* **YOUR GOAL**:
Check each statement against the forum thread about finding hash collisions. Reply yes or no for each, and quote the exact words that decide it.
1. A cycle-detection algorithm is a workable approach.
2. For each of the RAINBOW_ENTRIES, the table needs 8 bytes for the hash and 4 bytes for the nonce.
3. Scaling the size changes the ratio of memory used to search rate.

PASSAGE SHOWN Start Marker

You are right... I owe you that tip... sorry I have been very busy can you send me a BTC address. Thanks
Ditto.
In other news, I think I've finally, finally, actually done it (again).
As we discussed previously, it looks like using a cycle-detection algorithm is no-go because the hash doesn't map to itself.
However, what does work is making a pseudo-rainbow table in memory, on the fly.
The result: the ratio of memory used vs search rate remains exactly the same, but we can scale the size arbitrarily. For example, instead of taking 768 MB memory and 1 minute per search, we can use (768 MB / X) memory and X minutes per search.
This sounds useless at first, but consider the following: given that we can arbitrarily scale the memory requirements, the only limiting factor how fast we can find collisions is our brute computing power. What's good at brute computing power? GPUs and ASICs.
Here's my proof:
Overview:
https://en.wikipedia.org/wiki/Rainbow_table
Make a "rainbow table" map to hold the equivalent hash space of SEARCH_SPACE
For chains of length CHAIN_LENGTH,
rainbow table needs (SEARCH_SPACE / CHAIN_LENGTH) elements [name: RAINBOW_ENTRIES]
Rainbow table will require (8 bytes (hash) + 4 bytes (nonce)) * RAINBOW_ENTRIES bytes total
To compress each SEARCH_SPACE_BITS hash to a new nonce in the range MAX_MOMENTUM_NONCE,
simply use (hash % MAX_MOMENTUM_NONCE)
Pseudocode:
For the first RAINBOW_ENTRIES
nonce = element number
For i = 1 to CHAIN_LENGTH
cur_hash = HASH(nonce)
Check if any part of cur_hash is in rainbow table
If yes and generated by different nonce: add to result list
For each chunk in cur_hash
rainbow_map[chunk] = element number
nonce = compress(cur_hash)
For the next (SEARCH_SPACE - RAINBOW_ENTRIES) elements:
nonce = element number
For i = 1 to CHAIN_LENGTH
cur_hash = Hash(nonce)
Check if any part of cur_hash is in rainbow table
If yes and generated by different nonce: add to result list
nonce = compress(cur_hash)

PASSAGE SHOWN End Marker
DATA BELOW Start Marker

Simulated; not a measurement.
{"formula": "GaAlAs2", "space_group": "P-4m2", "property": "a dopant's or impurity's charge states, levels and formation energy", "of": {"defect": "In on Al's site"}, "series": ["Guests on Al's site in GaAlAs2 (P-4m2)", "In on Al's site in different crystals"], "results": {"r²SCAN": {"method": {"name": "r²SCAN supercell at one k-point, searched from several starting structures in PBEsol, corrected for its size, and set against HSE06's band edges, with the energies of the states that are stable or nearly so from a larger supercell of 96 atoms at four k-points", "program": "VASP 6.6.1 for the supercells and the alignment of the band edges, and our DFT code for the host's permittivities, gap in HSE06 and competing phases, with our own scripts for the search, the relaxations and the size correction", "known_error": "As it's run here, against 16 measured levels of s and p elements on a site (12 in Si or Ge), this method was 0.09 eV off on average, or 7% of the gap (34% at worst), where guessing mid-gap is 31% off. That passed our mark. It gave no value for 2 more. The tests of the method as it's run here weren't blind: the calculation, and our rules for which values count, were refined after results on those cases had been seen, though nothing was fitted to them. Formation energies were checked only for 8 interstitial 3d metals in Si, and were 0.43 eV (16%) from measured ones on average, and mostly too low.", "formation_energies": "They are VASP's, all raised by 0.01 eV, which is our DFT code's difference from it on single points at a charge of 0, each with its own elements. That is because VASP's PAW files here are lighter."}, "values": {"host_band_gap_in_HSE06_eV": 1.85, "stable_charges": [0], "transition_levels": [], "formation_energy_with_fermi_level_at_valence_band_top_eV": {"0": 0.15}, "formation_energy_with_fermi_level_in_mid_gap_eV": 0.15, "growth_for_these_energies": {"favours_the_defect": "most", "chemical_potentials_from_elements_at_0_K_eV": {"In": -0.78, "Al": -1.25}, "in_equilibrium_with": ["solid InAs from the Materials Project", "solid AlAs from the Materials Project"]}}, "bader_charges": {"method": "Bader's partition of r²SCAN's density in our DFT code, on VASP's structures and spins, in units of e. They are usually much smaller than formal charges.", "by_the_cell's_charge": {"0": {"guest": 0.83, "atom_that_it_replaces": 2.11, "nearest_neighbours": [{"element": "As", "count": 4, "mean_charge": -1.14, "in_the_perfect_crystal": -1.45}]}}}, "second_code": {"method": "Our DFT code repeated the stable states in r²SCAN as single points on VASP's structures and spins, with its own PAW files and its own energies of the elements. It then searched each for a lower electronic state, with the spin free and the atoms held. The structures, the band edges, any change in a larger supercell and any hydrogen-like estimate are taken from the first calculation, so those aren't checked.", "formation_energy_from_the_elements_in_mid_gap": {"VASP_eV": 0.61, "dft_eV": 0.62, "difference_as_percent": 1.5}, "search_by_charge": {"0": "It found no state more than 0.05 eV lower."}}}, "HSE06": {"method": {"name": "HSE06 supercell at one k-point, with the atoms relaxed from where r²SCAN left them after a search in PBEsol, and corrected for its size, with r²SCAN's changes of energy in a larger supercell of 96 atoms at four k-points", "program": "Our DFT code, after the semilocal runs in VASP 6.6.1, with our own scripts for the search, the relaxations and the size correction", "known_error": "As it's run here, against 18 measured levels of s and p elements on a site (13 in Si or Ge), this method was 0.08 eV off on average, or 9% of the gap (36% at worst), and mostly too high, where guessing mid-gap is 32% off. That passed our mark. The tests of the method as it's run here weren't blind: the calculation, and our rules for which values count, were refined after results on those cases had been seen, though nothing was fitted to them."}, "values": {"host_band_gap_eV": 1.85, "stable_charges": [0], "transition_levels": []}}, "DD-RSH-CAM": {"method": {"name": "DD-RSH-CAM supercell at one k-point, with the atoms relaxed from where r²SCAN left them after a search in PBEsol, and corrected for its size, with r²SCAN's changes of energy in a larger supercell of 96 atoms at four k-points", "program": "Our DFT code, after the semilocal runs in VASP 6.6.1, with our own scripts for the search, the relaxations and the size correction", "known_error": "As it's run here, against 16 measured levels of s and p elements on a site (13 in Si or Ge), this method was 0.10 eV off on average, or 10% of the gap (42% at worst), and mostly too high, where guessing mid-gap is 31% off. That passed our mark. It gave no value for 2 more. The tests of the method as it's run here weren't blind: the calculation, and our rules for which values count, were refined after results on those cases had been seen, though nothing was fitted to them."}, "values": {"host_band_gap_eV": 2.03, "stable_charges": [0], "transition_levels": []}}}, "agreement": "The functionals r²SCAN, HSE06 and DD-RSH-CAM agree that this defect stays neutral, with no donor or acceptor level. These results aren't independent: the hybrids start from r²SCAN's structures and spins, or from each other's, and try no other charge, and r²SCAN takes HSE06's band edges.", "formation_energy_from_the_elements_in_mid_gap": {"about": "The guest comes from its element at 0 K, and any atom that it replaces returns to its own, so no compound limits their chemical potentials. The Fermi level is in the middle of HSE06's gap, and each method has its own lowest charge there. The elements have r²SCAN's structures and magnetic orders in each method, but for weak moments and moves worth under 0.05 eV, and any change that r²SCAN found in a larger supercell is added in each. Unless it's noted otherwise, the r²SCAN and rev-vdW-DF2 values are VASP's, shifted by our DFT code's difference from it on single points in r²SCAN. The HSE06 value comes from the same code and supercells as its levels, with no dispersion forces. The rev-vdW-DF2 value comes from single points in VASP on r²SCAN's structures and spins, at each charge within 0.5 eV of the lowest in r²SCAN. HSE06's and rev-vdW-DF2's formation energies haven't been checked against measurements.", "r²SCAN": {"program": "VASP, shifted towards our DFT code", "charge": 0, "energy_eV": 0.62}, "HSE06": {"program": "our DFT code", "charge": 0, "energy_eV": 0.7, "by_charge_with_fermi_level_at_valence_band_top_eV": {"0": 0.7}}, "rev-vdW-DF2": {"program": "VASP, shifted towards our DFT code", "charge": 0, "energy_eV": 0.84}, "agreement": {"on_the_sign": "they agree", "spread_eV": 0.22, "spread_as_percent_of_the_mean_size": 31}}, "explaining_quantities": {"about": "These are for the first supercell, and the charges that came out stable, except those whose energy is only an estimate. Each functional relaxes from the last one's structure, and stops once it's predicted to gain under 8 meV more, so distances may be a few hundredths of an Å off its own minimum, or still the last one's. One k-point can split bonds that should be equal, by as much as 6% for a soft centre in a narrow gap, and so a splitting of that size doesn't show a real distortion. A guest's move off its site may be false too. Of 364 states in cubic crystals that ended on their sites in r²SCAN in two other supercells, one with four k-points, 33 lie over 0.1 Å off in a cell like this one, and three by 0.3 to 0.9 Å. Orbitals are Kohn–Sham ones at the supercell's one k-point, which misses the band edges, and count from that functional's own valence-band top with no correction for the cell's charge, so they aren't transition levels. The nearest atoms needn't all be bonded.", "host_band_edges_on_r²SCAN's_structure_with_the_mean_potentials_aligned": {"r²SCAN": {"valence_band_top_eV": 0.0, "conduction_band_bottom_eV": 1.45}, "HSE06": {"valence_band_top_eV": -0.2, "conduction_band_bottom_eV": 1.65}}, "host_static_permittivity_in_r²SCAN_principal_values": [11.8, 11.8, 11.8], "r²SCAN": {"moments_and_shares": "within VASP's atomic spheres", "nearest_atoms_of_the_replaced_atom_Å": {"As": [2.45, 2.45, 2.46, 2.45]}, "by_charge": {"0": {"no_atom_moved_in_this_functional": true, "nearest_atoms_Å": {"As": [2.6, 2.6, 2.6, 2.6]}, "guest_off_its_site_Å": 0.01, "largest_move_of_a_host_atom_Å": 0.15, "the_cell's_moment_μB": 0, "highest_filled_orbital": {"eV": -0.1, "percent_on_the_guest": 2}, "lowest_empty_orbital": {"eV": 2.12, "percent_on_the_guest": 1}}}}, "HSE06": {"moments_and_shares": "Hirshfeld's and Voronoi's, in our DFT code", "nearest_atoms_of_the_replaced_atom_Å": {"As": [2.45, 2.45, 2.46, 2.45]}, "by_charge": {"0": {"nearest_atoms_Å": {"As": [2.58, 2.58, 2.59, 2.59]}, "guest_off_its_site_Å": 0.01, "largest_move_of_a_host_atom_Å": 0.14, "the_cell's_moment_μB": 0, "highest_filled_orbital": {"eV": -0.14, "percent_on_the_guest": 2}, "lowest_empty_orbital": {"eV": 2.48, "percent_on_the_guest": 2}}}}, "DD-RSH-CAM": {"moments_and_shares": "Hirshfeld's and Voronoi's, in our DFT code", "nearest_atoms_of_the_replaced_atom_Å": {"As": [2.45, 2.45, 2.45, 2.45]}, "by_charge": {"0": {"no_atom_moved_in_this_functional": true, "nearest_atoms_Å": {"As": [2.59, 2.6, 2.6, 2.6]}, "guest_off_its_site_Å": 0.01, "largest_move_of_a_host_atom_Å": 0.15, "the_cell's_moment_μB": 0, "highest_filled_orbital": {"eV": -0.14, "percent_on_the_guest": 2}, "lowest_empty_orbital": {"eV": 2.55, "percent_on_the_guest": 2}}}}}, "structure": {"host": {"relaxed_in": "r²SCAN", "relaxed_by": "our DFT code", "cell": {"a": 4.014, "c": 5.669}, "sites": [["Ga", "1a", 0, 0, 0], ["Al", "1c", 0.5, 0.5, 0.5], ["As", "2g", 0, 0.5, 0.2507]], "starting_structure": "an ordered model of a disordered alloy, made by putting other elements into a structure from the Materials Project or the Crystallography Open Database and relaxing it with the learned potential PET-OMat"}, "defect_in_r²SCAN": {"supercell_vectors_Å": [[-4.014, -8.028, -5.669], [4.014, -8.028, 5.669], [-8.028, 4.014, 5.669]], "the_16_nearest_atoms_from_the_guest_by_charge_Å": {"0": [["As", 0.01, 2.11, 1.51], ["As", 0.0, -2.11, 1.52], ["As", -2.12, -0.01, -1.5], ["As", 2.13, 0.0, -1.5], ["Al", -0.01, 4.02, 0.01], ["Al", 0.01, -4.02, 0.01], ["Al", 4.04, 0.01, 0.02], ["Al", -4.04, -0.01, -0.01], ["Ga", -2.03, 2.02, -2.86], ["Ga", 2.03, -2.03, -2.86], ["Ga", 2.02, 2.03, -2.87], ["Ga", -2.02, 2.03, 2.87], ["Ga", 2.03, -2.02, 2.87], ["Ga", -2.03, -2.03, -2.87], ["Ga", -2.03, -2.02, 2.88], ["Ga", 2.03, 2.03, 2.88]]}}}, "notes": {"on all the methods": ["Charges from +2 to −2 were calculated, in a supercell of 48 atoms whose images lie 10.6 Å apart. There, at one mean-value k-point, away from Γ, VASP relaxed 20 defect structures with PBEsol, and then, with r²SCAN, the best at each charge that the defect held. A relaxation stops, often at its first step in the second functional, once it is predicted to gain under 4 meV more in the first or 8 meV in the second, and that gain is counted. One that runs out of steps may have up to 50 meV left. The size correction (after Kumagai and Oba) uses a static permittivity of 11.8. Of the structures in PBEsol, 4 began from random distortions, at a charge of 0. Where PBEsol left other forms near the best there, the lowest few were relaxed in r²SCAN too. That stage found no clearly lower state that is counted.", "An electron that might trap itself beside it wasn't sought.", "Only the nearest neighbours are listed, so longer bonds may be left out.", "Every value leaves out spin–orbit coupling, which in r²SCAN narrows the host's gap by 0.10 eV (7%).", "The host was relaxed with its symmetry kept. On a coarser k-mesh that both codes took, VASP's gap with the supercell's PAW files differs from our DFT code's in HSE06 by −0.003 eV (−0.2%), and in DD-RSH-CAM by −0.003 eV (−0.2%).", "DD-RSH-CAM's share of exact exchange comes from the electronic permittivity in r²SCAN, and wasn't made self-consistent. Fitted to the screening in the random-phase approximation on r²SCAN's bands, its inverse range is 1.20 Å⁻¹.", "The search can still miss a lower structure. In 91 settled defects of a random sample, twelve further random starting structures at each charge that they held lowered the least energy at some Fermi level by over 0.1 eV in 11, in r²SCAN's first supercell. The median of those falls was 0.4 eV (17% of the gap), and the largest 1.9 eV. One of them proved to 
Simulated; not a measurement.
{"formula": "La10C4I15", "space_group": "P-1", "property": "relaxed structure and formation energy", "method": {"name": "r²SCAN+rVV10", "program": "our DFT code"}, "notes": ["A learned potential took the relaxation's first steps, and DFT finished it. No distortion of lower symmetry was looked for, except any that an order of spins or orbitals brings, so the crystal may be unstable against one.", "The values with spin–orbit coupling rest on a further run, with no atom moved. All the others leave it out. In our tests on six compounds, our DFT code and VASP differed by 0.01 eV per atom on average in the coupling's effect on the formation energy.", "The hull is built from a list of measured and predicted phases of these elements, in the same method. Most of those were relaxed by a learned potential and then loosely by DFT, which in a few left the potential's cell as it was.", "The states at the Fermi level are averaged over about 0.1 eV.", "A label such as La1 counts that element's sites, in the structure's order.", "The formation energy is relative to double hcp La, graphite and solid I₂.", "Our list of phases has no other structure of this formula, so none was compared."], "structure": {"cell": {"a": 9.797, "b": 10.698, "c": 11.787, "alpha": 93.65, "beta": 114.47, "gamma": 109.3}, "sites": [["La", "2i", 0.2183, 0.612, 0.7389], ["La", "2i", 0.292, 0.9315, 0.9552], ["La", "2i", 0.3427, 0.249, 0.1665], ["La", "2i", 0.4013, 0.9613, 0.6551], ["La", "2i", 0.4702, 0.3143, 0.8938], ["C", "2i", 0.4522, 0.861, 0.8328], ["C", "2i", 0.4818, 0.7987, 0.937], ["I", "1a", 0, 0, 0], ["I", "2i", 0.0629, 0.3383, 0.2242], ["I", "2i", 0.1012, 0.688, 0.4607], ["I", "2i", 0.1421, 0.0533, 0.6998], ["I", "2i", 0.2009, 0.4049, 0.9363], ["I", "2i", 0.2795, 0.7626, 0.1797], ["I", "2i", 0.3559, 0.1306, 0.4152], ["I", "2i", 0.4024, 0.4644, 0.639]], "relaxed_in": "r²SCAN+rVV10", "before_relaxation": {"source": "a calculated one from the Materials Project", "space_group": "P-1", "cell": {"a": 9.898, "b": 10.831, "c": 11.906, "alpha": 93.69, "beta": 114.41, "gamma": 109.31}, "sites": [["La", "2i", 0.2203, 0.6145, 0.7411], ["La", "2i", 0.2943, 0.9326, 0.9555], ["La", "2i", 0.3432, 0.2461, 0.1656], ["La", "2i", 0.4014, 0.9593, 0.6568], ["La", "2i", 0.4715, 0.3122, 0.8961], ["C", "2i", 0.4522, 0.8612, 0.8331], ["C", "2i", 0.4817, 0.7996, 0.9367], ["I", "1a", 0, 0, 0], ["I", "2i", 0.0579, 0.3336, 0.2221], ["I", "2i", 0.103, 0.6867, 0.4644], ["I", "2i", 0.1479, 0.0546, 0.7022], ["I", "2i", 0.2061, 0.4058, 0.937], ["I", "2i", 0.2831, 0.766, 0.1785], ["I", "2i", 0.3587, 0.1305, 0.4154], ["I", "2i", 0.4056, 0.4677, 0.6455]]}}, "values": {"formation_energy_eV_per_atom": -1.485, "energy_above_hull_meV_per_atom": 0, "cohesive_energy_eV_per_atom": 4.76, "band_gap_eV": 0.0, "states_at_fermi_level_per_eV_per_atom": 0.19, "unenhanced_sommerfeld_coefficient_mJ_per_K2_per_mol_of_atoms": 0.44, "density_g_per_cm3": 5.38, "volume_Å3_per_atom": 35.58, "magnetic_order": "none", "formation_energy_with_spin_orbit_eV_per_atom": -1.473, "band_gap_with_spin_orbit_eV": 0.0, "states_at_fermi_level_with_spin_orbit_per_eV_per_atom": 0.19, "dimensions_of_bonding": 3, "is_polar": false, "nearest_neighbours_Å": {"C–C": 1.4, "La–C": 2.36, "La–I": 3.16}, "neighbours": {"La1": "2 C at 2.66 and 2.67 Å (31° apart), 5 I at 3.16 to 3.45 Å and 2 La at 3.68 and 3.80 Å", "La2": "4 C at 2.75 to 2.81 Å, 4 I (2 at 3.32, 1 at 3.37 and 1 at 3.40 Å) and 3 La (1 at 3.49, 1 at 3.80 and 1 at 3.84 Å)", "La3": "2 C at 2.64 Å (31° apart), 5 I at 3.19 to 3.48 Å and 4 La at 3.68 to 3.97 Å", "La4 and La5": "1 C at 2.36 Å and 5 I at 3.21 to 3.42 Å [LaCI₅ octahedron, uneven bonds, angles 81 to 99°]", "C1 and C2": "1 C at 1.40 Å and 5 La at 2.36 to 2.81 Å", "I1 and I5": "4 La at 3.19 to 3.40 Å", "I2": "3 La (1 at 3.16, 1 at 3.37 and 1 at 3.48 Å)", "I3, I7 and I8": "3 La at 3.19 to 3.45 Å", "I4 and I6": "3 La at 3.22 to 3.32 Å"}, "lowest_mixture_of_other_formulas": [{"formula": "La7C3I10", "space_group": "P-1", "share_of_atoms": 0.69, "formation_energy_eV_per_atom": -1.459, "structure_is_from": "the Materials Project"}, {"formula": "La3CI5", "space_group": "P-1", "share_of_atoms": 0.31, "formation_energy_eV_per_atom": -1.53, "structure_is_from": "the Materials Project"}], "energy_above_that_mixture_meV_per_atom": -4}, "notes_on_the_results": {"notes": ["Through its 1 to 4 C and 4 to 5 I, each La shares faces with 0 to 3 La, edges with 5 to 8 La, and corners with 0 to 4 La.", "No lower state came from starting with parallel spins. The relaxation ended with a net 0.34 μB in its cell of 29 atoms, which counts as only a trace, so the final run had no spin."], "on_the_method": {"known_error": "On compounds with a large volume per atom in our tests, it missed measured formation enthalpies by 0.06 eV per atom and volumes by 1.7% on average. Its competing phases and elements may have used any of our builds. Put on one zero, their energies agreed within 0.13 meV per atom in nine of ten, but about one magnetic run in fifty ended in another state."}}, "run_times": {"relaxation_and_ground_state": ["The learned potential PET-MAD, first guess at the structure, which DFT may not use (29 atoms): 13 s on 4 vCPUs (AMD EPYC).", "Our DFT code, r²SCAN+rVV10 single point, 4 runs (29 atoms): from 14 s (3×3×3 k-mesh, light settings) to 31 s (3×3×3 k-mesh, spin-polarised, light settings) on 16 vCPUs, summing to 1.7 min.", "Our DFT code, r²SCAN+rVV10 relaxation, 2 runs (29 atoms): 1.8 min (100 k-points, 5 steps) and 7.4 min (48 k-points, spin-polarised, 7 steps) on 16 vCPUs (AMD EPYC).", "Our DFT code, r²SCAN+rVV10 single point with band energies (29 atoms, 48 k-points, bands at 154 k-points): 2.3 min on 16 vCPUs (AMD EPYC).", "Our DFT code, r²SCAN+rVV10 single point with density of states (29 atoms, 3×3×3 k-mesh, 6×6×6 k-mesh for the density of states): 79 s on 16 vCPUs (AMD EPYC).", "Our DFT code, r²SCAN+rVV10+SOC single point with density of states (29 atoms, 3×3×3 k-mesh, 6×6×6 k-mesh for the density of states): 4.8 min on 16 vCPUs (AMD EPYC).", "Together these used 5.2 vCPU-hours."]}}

DATA BELOW End Marker

* **RESULT OF THIS EXERCISE**:
1. No: "using a cycle-detection algorithm is no-go"
2. Yes: "Rainbow table will require (8 bytes (hash) + 4 bytes (nonce)) * RAINBOW_ENTRIES bytes total"
3. No: "the ratio of memory used vs search rate remains exactly the same, but we can scale the size arbitrarily"